A novel concept (called “heat tray”) is proposed for heat recovery from hot gases and for heat management in exothermic catalytic reactions, which involves a supernatant gas (S-gas) flowing over a shallow fluidized bed of solids. This thesis presents the results of bench-scale and pilot-scale experimental studies that quantify heat transfer between the S-gas and the shallow fluidized bed.

A fractional-factorial design of experiments was performed on two heat-tray systems using three different results showed that fine fluid cracking catalyst (FCC) particles out-performed larger alumina spheres as a fluidized solid. Heat transfer coefficients between the supernatant gas and the shallow fluidized bed approached 440 W/m²-K using FCC. Various S-gas inlet nozzle configurations were studied, with a nozzle height equal to one-half of the static bed height (0.051 m) giving the best results. The study showed that short heat-tray lengths (<0.8 m) are desirable and that S-gas redistributors are needed to compartmentalize the unit.
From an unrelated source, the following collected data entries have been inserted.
Computed values

Rb$_{2}$TlI$_{3}$ [Immm, No. 71], (001) plane strained biaxially by +1.5%, remaining dimensions unchanged by r2SCAN (remark: without LO-TO splitting) -> highest Γ-point phonon frequency 78 cm-1
Pb$_{2}$ZnSe$_{2}$Te [P-3m1, No. 164] by LDA -> cell volume per atom 26 A^3/atom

## 34 nm As-doped Si (4×10²⁰ cm⁻³) on B-doped Si (5×10¹⁸ cm⁻³) after annealing at 1250 °C for 0.01 s with 3 times the interstitial concentration
Our DFT code (PBEsol) results
R_□: 162 Ω/sq
active dopant concentration at zero depth: 25.4 10¹⁹ cm⁻³

## Na2Sn(OH)6 (R-3)
r²SCAN+rVV10 results
volumetric mass density: 3.19 g/cc
decomposition energy ΔEd (compound minus competing phases): 9 meV/atom
cohesive energy per atom: 3.91 eV atom⁻¹
experiment: density 3 g/cm³ (hexagonal, single crystal)

## FePrSi (P4/nmm)
r2SCAN results
average volume per atom: 20.0 Å^3/atom

## ThLaB2C2 (C2/m)
r2SCAN results
formation energy from the elements: -0.51 eV atom⁻¹

## CdI2-type MgBr2 (P-3m1)
DD-RSH-CAM with spin-orbit coupling results
calculated bandgap energy: 7.06 eV
experiment: band gap 8.2 eV

## YTeCl (P21/m)
vdW-DF-cx results
formation energy from the elements: -1.81 eV atom⁻¹

## GeO (germanium monoxide) (Pnma), (100) face
band alignment in G0W0 (on r²SCAN's bands) results
IP (G0W0): 5.85 eV
depth of the G0W0 conduction band minimum below the vacuum level at the most stable surface: 3.36 eV

## Ac4KAsTe4 (R-3m)
r2SCAN results
formation energy from the elements: -1.79 eV atom⁻¹

## KNa2VO4 (I-42m)
PBEsol results
formation energy from the elements: -2.19 eV atom⁻¹

## Be-doped GaSb (10^18.85 cm⁻³) grown at 600 °C with an anion share of 0.5
VASP (PBEsol) results
remark: in holes, at the solubility limit
log10 of the maximum achievable doping in cm⁻³: 20.30

## tetragonal germanium arsenide, (110) face
r2SCAN results
vacuum work function: 4.47 eV

## CuI (P4/nmm)
r²SCAN+D4 results
formation energy from the elements: -0.16 eV atom⁻¹
experiment: CuI (F-43m): formation enthalpy -67.8 kJ/mol, or -0.351 eV/atom (298.15 K)

## ZnPbLi2O4 (I-4), (100) face
band alignment in G0W0 (on r²SCAN's bands) results
IP (G0W0): 8.73 eV
depth of the G0W0 conduction band minimum below the vacuum level at the most stable surface: 5.90 eV

## PtSr (P63/mmc), (20-21) face
PBE results
γ_surf: 0.77 J/m²

## Si: silicon with 2 P added and 3 Si removed, structure 256dfe
r2SCAN results
energy change from the start: 0.54 eV

## NaC2O2 (P21/c)
HSE06 results
calculated min. direct gap: 4.06 eV

## GaAs:Zn,O ([Zn] = 10^19 cm⁻³, [O] = 10^17.5 cm⁻³) grown at 875 °C with anion share 0.5
VASP (PBEsol with hybrid band edges) results
log10 p (cm^-3): 18.99
log₁₀ of the concentration of compensating charges in cm⁻³: 17.27
chemical potential excess over saturation: 0.771 eV

## Si with 39% Ge, doped with 10^19.33 cm⁻³ Ga, grown at 900 °C
VASP (PBEsol) results
log10 p (cm^-3): 19.33
log₁₀ of the solubility C_sol in cm⁻³: 20.56
chemical potential excess over saturation: -0.432 eV

## KLiSiF6 (F-43m)
r2SCAN results
volumetric mass density: 2.84 g/cc
decomposition energy ΔEd (compound minus competing phases): 36 meV/atom
cohesive energy per atom: 4.74 eV atom⁻¹

## Ru3Ni3ScP4 (Pm), (001) face
PET-MAD results
MLIP transition-state energy for CO dissociation on MLIP-relaxed structures: 0.60 eV
machine learning force field (MLFF) energy of nondissociative CO adsorption at MLFF-relaxed geometries: -1.98 eV
CO dissociation final-state energy EFS (adjacent fragments, ML potential energies and geometries): -2.33 eV

## H–Ge5Si1–H (strain ε = −1%, hole density ps = 5×10¹² cm⁻²)
VASP (PBE, rigid bands) results
Stark shift of Eg: -7 meV
gate voltage: 0.112 V
CET: 1.92 nm

## brown phase CuNd2BaO5
r2SCAN results
formation energy from the elements: -2.86 eV atom⁻¹

## NaKO (Cm)
r2SCAN results
volumetric mass density: 2.53 g/cc
cohesive energy per atom: 2.80 eV atom⁻¹

## Cd3Br2 (P-3m1), (01-11) face
r²SCAN+rVV10 results
E_vac − E_VBM: 5.39 eV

An economic analysis showed that the proposed heat tray would be economically feasible for adaption as a boiler feedwater preheater in a small steam-generation facility, using boiler combustion gases as the S-gas. The payback time for the system would be as short as 1.9 years when used continuously.

The heat transfer results from a S-gas to a flowing shallow fluidized bed represent the only data reported thus far, and have led to a better understanding of the new shallow fluidized-bed system for heat-exchange applications.